I have substantial PHP experience, although I realize that PHP probably isn't the best language for a large-scale web crawler because a process can't run indefinitely. What languages do people suggest?
C++ - if you know what you're doing. You will not need a web server and a web application, because a web crawler is just a client, after all.
Any language you can easily use with a good network library and support for parsing the formats you want to crawl. Those are really the only qualifications.
Most languages would probably be a reasonable fit, the critical components are
- Libraries to deal with the Internet Protcols
- Libraries to deal with regular expressions
- Libraries to parse HTML content
Today most languages have libraries with good support for the above, of course you will need some way to persist the results that might be a database of some sorts.
The more important thing rather than the language is understanding all concepts you need to deal with. Here are some Python examples that might help get you started.
You could consider using a combination of python and PyGtkMozEmbed or PyWebKitGtk plus javascript to create your spider.

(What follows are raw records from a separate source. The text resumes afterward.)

Relaxed structures: P213 RuSi(100) on F-43m InSb(100)

2 cells of RuSi(100) on 2 of InSb(100), with [01-1] along [001]; the film is strained by −1.8% and −1.8% in the plane and +2.5% along its normal. The learned potential PET-MAD placed the film on the substrate, for up to three pairs of terminations. DFT then relaxed up to 6 Å on each side of the interface, with the rest of the substrate held and the rest of the film rigid, and the same atoms of each slab alone.

The interface (14 In, 40 Ru, 14 Sb and 40 Si atoms), relaxed in r2SCAN+rVV10:
108
Lattice="4.6157 4.6157 0 -4.6157 4.6157 0 0 0 57.6" pbc="T T F"
Sb -0.364 2.307 6.931
Sb 0.401 6.923 6.933
In -2.288 6.902 6.956
In -4.61 4.614 8.627
In 0.002 4.613 8.626
Sb -2.303 4.629 10.285
Sb 2.312 4.602 10.282
In -2.308 2.308 11.898
In 2.308 2.308 11.898
Sb 0 2.308 13.53
Sb 0 6.923 13.53
In 0 0 15.162
In 0 4.616 15.162
Sb -2.308 4.616 16.793
Sb 2.308 4.616 16.793
In -2.308 2.308 18.425
In 2.308 2.308 18.425
Sb 0 2.308 20.057
Sb 0 6.923 20.057
In 0 0 21.689
In 0 4.616 21.689
Sb 2.374 4.294 23.348
Sb -2.344 4.859 23.298
In 1.965 6.891 24.362
In -2.373 6.717 25.557
Sb -0.379 3.255 25.897
In 0.533 5.907 26.558
Sb 4.165 4.713 26.738
Ru -1.542 2.237 28.117
Ru -1.496 6.998 28.134
Si 0.799 3.188 28.39
Si 0.855 7.81 28.555
Si -1.646 4.635 28.927
Si 2.88 4.595 29.147
Ru 0.753 0.905 29.274
Ru 0.736 5.514 29.32
Ru -0.391 3.26 30.549
Ru -0.362 7.9 30.625
Si 2.085 2.301 30.692
Si 2.053 6.918 30.75
Si -0.225 0.878 31.511
Si -0.269 5.449 31.524
Ru -2.678 4.524 31.699
Ru 1.918 4.5 31.7
Ru -1.566 2.202 32.952
Ru -1.574 6.818 32.962
Si 0.609 3.148 33.125
Si 0.604 7.77 33.117
Si -1.699 4.624 33.905
Si 2.917 4.624 33.905
Ru 0.739 0.956 34.092
Ru 0.739 5.572 34.092
Ru -0.392 3.264 35.349
Ru -0.392 7.88 35.349
Si 2.05 2.308 35.537
Si 2.05 6.924 35.537
Si -0.264 0.845 36.317
Si -0.265 5.461 36.317
Ru -2.699 4.51 36.502
Ru 1.917 4.51 36.502
Ru -1.571 2.208 37.76
Ru -1.571 6.823 37.76
Si 0.607 3.157 37.946
Si 0.607 7.773 37.946
Si -1.699 4.624 38.725
Si 2.917 4.624 38.725
Ru 0.739 0.956 38.913
Ru 0.739 5.572 38.913
Ru -0.392 3.264 40.17
Ru -0.392 7.88 40.17
Si 2.05 2.308 40.357
Si 2.05 6.924 40.357
Si -0.264 0.845 41.137
Si -0.265 5.461 41.137
Ru -2.699 4.51 41.322
Ru 1.917 4.51 41.322
Ru -1.571 2.208 42.581
Ru -1.571 6.823 42.581
Si 0.607 3.157 42.766
Si 0.607 7.773 42.766
Si -1.699 4.624 43.545
Si 2.917 4.624 43.545
Ru 0.739 0.956 43.733
Ru 0.739 5.572 43.733
Ru -0.392 3.264 44.99
Ru -0.392 7.88 44.99
Si 2.05 2.308 45.177
Si 2.05 6.924 45.177
Si -0.26 0.846 45.956
Si -0.26 5.461 45.956
Ru -2.684 4.513 46.131
Ru 1.931 4.513 46.131
Ru -1.59 2.216 47.39
Ru -1.59 6.831 47.39
Si 0.587 3.165 47.544
Si 0.587 7.781 47.544
Ru 0.69 0.956 48.439
Si -1.711 4.63 48.407
Si 2.905 4.63 48.407
Ru 0.69 5.571 48.439
Ru -0.319 3.201 49.774
Ru -0.319 7.816 49.774
Si 2.061 2.356 49.946
Si 2.061 6.971 49.946
Si -0.334 0.88 50.662
Ru -2.622 4.695 50.7
Ru 1.993 4.695 50.7
Si -0.334 5.496 50.662

The strained slab of P213 RuSi(100) alone (40 Ru and 40 Si atoms), relaxed in r2SCAN+rVV10:
80
Lattice="4.6157 4.6157 0 -4.6157 4.6157 0 0 0 35.84" pbc="T T F"
Ru -1.634 2.38 6.722
Ru -1.634 6.995 6.722
Si 0.68 3.162 6.791
Si 0.68 7.778 6.791
Si -1.646 4.668 7.438
Si 2.969 4.668 7.438
Ru 0.736 0.893 7.695
Ru 0.736 5.509 7.695
Si 2.094 2.351 9.022
Ru -0.317 3.296 9.015
Si 2.094 6.967 9.022
Ru -0.317 7.911 9.015
Si -0.197 0.893 9.905
Si -0.197 5.508 9.905
Ru -2.646 4.532 10.081
Ru 1.97 4.532 10.081
Ru -1.547 2.217 11.332
Ru -1.547 6.833 11.332
Si 0.639 3.162 11.486
Si 0.639 7.778 11.486
Si -1.667 4.637 12.284
Si 2.948 4.637 12.284
Ru 0.771 0.969 12.471
Ru 0.771 5.585 12.471
Ru -0.361 3.278 13.728
Ru -0.361 7.893 13.728
Si 2.082 2.322 13.915
Si 2.082 6.937 13.915
Si -0.233 0.858 14.695
Si -0.233 5.474 14.695
Ru -2.667 4.523 14.881
Ru 1.949 4.523 14.881
Ru -1.539 2.221 16.139
Ru -1.539 6.837 16.139
Si 0.639 3.171 16.324
Si 0.639 7.786 16.324
Si -1.667 4.637 17.104
Si 2.948 4.637 17.104
Ru 0.771 0.969 17.291
Ru 0.771 5.585 17.291
Ru -0.361 3.278 18.548
Ru -0.361 7.893 18.548
Si 2.082 2.322 18.735
Si 2.082 6.937 18.735
Si -0.233 0.858 19.516
Si -0.233 5.474 19.516
Ru -2.667 4.523 19.701
Ru 1.949 4.523 19.701
Ru -1.539 2.221 20.959
Ru -1.539 6.837 20.959
Si 0.639 3.171 21.145
Si 0.639 7.786 21.145
Si -1.667 4.637 21.924
Si 2.948 4.637 21.924
Ru 0.771 0.969 22.111
Ru 0.771 5.585 22.111
Ru -0.361 3.278 23.368
Ru -0.361 7.893 23.368
Si 2.082 2.322 23.555
Si 2.082 6.937 23.555
Si -0.228 0.859 24.334
Si -0.228 5.475 24.334
Ru -2.653 4.526 24.51
Ru 1.963 4.526 24.51
Ru -1.558 2.229 25.769
Ru -1.558 6.845 25.769
Si 0.618 3.178 25.923
Si 0.618 7.794 25.923
Ru 0.721 0.969 26.818
Si -1.679 4.644 26.786
Si 2.936 4.644 26.786
Ru 0.721 5.585 26.818
Ru -0.287 3.214 28.152
Ru -0.287 7.83 28.152
Si 2.093 2.369 28.325
Si 2.093 6.985 28.325
Si -0.302 0.894 29.041
Si -0.302 5.509 29.041
Ru -2.59 4.708 29.079
Ru 2.025 4.708 29.079

The interface (14 In, 40 Ru, 14 Sb and 40 Si atoms), relaxed in r2SCAN+rVV10:
108
Lattice="4.6157 4.6157 0 -4.6157 4.6157 0 0 0 60.48" pbc="T T F"
Sb 0.006 2.305 7.219
In 0.005 0.554 9.326
In 0.006 4.045 9.331
Sb -2.301 4.619 10.855
Sb 2.311 4.62 10.857
In -2.288 6.929 12.515
In 2.287 6.929 12.514
Sb 0 2.308 14.137
Sb 0 6.923 14.137
In 0 0 15.769
In 0 4.616 15.769
Sb -2.308 4.616 17.401
Sb 2.308 4.616 17.401
In -2.308 2.308 19.033
In 2.308 2.308 19.033
Sb 0 2.308 20.665
Sb 0 6.923 20.665
In 0 0 22.297
In 0 4.616 22.297
Sb -2.308 4.616 23.929
Sb 2.308 4.616 23.929
In -2.236 6.911 25.495
In -2.266 2.341 25.612
Sb 0.13 2.093 27.185
Sb -0.04 6.895 27.228
In 0.766 4.502 28.633
In 4.127 4.499 29.09
Sb -2.085 3.269 29.368
Ru 1.961 5.508 30.736
Ru -2.797 5.335 30.89
Si -0.476 6.296 31.024
Si -0.356 1.721 31.16
Si 1.767 3.114 31.594
Si -2.974 3.088 31.874
Ru -0.433 4.029 31.882
Ru -0.532 8.603 31.924
Ru -1.544 1.778 33.242
Ru -1.564 6.365 33.219
Si -3.745 5.416 33.32
Si 0.889 5.415 33.308
Si -1.409 3.993 34.138
Si 3.156 3.954 34.152
Ru 0.752 3.016 34.314
Ru 0.728 7.629 34.312
Ru -2.772 5.313 35.571
Ru 1.844 5.323 35.578
Si -0.588 1.653 35.738
Si -0.595 6.263 35.739
Si -2.897 3.124 36.521
Si 1.718 3.124 36.521
Ru -0.459 4.071 36.709
Ru -0.46 8.687 36.709
Ru -1.59 1.764 37.966
Ru -1.591 6.38 37.966
Si -3.764 5.424 38.153
Si 0.852 5.424 38.153
Si -1.463 3.961 38.933
Si 3.153 3.961 38.933
Ru 0.719 3.01 39.118
Ru 0.719 7.625 39.118
Ru -2.769 5.323 40.377
Ru 1.846 5.323 40.377
Si -0.591 1.657 40.562
Si -0.591 6.273 40.562
Si -2.897 3.124 41.342
Si 1.718 3.124 41.342
Ru -0.459 4.071 41.529
Ru -0.46 8.687 41.529
Ru -1.59 1.764 42.786
Ru -1.591 6.38 42.786
Si -3.764 5.424 42.973
Si 0.852 5.424 42.973
Si -1.463 3.961 43.753
Si 3.153 3.961 43.753
Ru 0.719 3.01 43.938
Ru 0.719 7.625 43.938
Ru -2.769 5.323 45.197
Ru 1.846 5.323 45.197
Si -0.591 1.657 45.382
Si -0.591 6.273 45.382
Si -2.897 3.124 46.162
Si 1.718 3.124 46.162
Ru -0.459 4.071 46.349
Ru -0.46 8.687 46.349
Ru -1.59 1.764 47.606
Ru -1.591 6.38 47.606
Si -3.764 5.424 47.793
Si 0.852 5.424 47.793
Si -1.458 3.961 48.572
Si 3.157 3.961 48.572
Ru 0.733 3.013 48.748
Ru 0.733 7.628 48.748
Ru -2.788 5.331 50.006
Ru 1.827 5.331 50.006
Si -0.612 1.665 50.16
Si -0.612 6.281 50.16
Si -2.909 3.13 51.024
Si 1.706 3.13 51.024
Ru -0.508 4.071 51.055
Ru -0.508 8.687 51.055
Ru -1.517 1.701 52.39
Ru -1.517 6.316 52.39
Si -3.753 5.471 52.563
Si 0.863 5.471 52.563
Ru 0.795 3.195 53.317
Si -1.532 3.996 53.278
Si 3.083 3.996 53.278
Ru 0.795 7.81 53.317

The spidering could be done in javascript after the page and all other scripts have loaded.
You'd have one of the few web spiders that supports javascript, and might pick up some hidden stuff the others don't see :)
C# and C++ are probably the best two languages for this, it's just a matter of which you know better and which is faster (C# is probably easier).

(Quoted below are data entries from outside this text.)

Mg 3.242 0.901 -2.63

N in place of one Ge atom (Ga16Ge7Mg8N33, charge -1), loosely relaxed in r2SCAN+rVV10:
64
Lattice="6.4625 5.4955 -5.1685 6.4625 -5.4955 -5.1685 -6.4625 5.4955 -5.1685" pbc="T T T"
N 6.462 4.322 -13.424
Mg 3.364 6.386 -12.963
Ga 4.861 3.581 -12.935
Ga 8.063 3.581 -12.935
N 6.463 1.063 -11.037
N 1.695 3.635 -10.954
N 4.709 3.634 -10.974
N 8.216 3.634 -10.974
N 1.704 9.147 -10.997
N 3.248 6.328 -10.893
N 3.17 0.867 -10.786
N 9.755 0.867 -10.786
Mg 6.462 4.679 -10.765
Ga 4.83 1.837 -10.312
Ga 8.095 1.838 -10.312
Ge 3.226 4.528 -10.333
Ga 1.637 7.315 -10.334
Ga 1.53 1.82 -10.249
Mg 0 10.056 -10.227
N 3.234 4.43 -8.458
N 3.225 -1.064 -8.441
N 9.699 -1.064 -8.441
N 4.919 1.804 -8.366
N 8.006 1.804 -8.366
N 6.462 4.657 -8.428
N -1.585 7.218 -8.392
N 1.585 7.218 -8.392
N 6.462 -0.853 -8.26
N -1.249 1.903 -8.251
N 1.25 1.902 -8.251
N 0 4.703 -8.275
Mg 3.098 0.891 -7.795
Ga 4.88 3.659 -7.784
Ga 8.044 3.659 -7.784
Ge 0 6.485 -7.752
Ga 4.853 -1.849 -7.747
Ga 8.072 -1.849 -7.747
Ge 6.462 0.947 -7.732
N 0 1.337 -7.726
Ga -1.581 3.739 -7.72
Ga 1.581 3.739 -7.72
Mg 3.29 6.368 -7.741
N 0 1.235 -6.216
N 6.462 -4.513 -5.898
N 6.462 1.04 -5.866
N 4.768 -1.86 -5.786
N -1.731 3.727 -5.785
N 1.731 3.727 -5.786
N 4.758 3.651 -5.828
N 3.214 0.832 -5.725
Ga -1.609 1.87 -5.253
Ga 1.609 1.87 -5.254
Ge 3.237 -0.967 -5.165
Mg 6.462 -0.888 -5.177
Ga 4.825 1.82 -5.166
Mg 0 4.623 -5.168
Ga 4.933 -3.675 -5.08
Ge -3.27 4.542 -5.136
Ge 3.269 4.542 -5.136
N 3.228 -1.065 -3.29
N -1.494 1.826 -3.284
N 1.493 1.826 -3.284
Ge 0 0.925 -2.617
Mg 3.172 0.873 -2.573

N in place of one Ge atom (Ga16Ge7Mg8N33, charge -3), loosely relaxed in r2SCAN+rVV10:
64
Lattice="6.4625 5.4955 -5.1685 6.4625 -5.4955 -5.1685 -6.4625 5.4955 -5.1685" pbc="T T T"
N 6.462 4.343 -13.507
Ga 4.837 3.544 -13.026
Ga 8.088 3.544 -13.027
Mg 3.395 6.414 -13.006
Mg 6.462 5.039 -11.52
N 4.763 3.674 -11.055
N 8.162 3.675 -11.056
N 6.463 1.037 -11.037
N 1.722 3.696 -10.926
N 3.273 6.334 -10.914
N 1.761 9.118 -10.943
N 3.231 0.861 -10.792
N 9.693 0.861 -10.794
Ga 1.514 1.81 -10.36
Ga 1.657 7.286 -10.352
Ga 4.863 1.893 -10.33
Ga 8.062 1.894 -10.331
Ge 3.286 4.539 -10.34
Mg 0 4.601 -10.327
N 3.256 4.424 -8.46
N 3.23 -1.033 -8.45
N 9.694 -1.033 -8.45
N 4.912 1.799 -8.377
N 8.012 1.799 -8.378
N -1.278 1.871 -8.411
N 1.276 1.87 -8.41
N -1.566 7.182 -8.412
N 1.565 7.182 -8.413
N 6.462 -0.853 -8.27
N 0 4.662 -8.266
N 6.462 4.548 -8.056
Mg 3.067 0.918 -7.838
Ge 6.462 0.949 -7.756
Ga -1.578 3.643 -7.764
Ga 1.577 3.643 -7.763
Ga 4.834 -1.814 -7.691
Ga 8.091 -1.813 -7.691
N -0.002 1.594 -7.66
Ga 4.872 3.642 -7.731
Ga 8.053 3.642 -7.732
Mg -3.251 6.333 -7.698
Mg 3.251 6.333 -7.699
Ge 0 6.435 -7.748
N 6.462 -4.461 -6.035
N 6.463 1.04 -5.884
N 4.74 -1.8 -5.758
N 4.701 3.623 -5.773
N -1.708 3.665 -5.813
N 1.708 3.665 -5.812
N 3.191 0.839 -5.745
Ga 4.948 -3.685 -5.192
Ge 3.176 -0.957 -5.171
Ga 4.807 1.791 -5.183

I wouldn't recommend Python, Javascript, or PHP. They will usually be slower in text processing compared to a C-family language. If you're looking to crawl any significant chunk of the web, you'll need all the speed you can get.
I've used C# and the HtmlAgilityPack to do so before, it works relatively well and is pretty easy to pick up. The ability to use a lot of the same commands to work with HTML as you would XML makes it nice (I had experience working with XML in C#).
You might want to test the speed of available C# HTML parsing libraries vs C++ parsing libraries. I know in my app, I was running through 60-70 fairly messy pages a second and pulling a good bit of data out of each (but that was a site with a pretty constant layout).
Edit: I notice you mentioned accessing a database. Both C++ and C# have libraries to work with most common database systems, from SQLite (which would be great for a quick crawler on a few sites) to midrange engines like MySQL and MSSQL up to the bigger DB engines (I've never used Oracle or DB2 from either language, but it's possible).
why write your own when you can copy http://code.activestate.com/recipes/576551-simple-web-crawler/
you might need to fix a few things here and there, like use htmlentities instead of replacing & with &